Leadership students at Howe Sound Secondary tried a new approach to bring different groups together to start off the school year.
On “Funky Friday” they put together a retreat for students as a team-building exercise called TEAM, which stands for Together Everyone Achieves More.
“Tonight is all about team-building, having fun, but tonight is also a competition,” leadership student Christian Smith, one of the main organizers, said to the group of about 40 students.
There are three main leadership classes within the school – the senior, aboriginal and athletic groups – and the plan, as co-organizer Alex Jevons told the Sea to Sky School District board of education at its regular September meeting, is to have them get to know each other. Between the three groups, there are about 70 students.
“All the leadership groups are quite different, but we want to bring them together,” she told the trustees.
The Friday evening event was a friendly competition, with students from each of the three groups mixed together to form yellow, red, blue and green teams that had to collaborate on a number of fun challenges.
“It’s all about combining the leadership classes and getting everyone to know each other,” Jevons said.
The event took place after school and through the evening mostly inside the school’s Eagle Eye Theatre. It began with each of the four teams, dressed in their colours, working on cheers that included chants, formations spelling out team names and even the occasional gravity-defying flip.

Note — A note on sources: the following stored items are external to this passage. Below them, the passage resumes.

First-principles data

[optB88-vdW] Mg2PtGaO6 [R3], neutral v_O (site 1 of 2), 40-atom cell, μ_i = μ_i(pure element) (remark: doubtful: it includes the strain energy of another functional's geometry): formation energy = 2.7 eV
[HSE06 hybrid DFT] Hf5Ti2C7 [C2/m], neutral v_C (site 4 of 4), 42-atom cell, μ_i = μ_i(pure element) (remark: doubtful: it includes the strain energy of another functional's geometry): formation energy = 0.6 eV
{"formula": "Bi2Fe2O7", "sg": "Fd-3m", "xc": "r2SCAN+U", "minimum Fe–O interatomic distance [Å]": 1.97, "minimum Bi–O interatomic distance [Å]": 2.22}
Computed values

compound; space group; theory; result
manganese palladium oxide (MnPdO4); P21/c; r2SCAN+U; "shortest Mn–O bond length 1.87 Å; shortest Pd–O bond length 1.96 Å"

Over the course of the evening, the four groups took part in competitions such as “Square,” in which team members had to negotiate around each other while standing on a bench to get back to their original positions; “Minefield,” in which the team had to lead a blind-folded person through a grid while avoiding targets; and a ball race where the team had to move a ball positioned between each member without dropping it.
There was even team karaoke and a “Fear Factor” competition.
The aim was to come out on top, which included gift cards as prizes. In the end, it was the yellow team – mostly dressed in orange, as it was Orange Shirt Day Friday – that took the top spot.
Smith and Jevons came up with the idea of the retreat at the end of the previous school year and started planning to bring the three leadership groups together.
“I thought that would be fun to take on as a project,” Smith said.
The two students admit it was a bit of challenge to get some of the peers motivated to take part, perhaps because it was something new on the school calendar, but more students were interested as the day drew closer.
Jevons and Smith then appeared before the board of education at the regular monthly meeting on Sept. 14 to let the district know about the event.
Board chair Rick Price was impressed and touched on the collaborative aspect of the retreat.
“It fits so well with the kind of learning we really want to see,” he told the two students.
The leadership students’ hope is that the event will spur interest and lead to similar events in the future.
“What we hope for the first time is for people to spread the word,” Jevons said.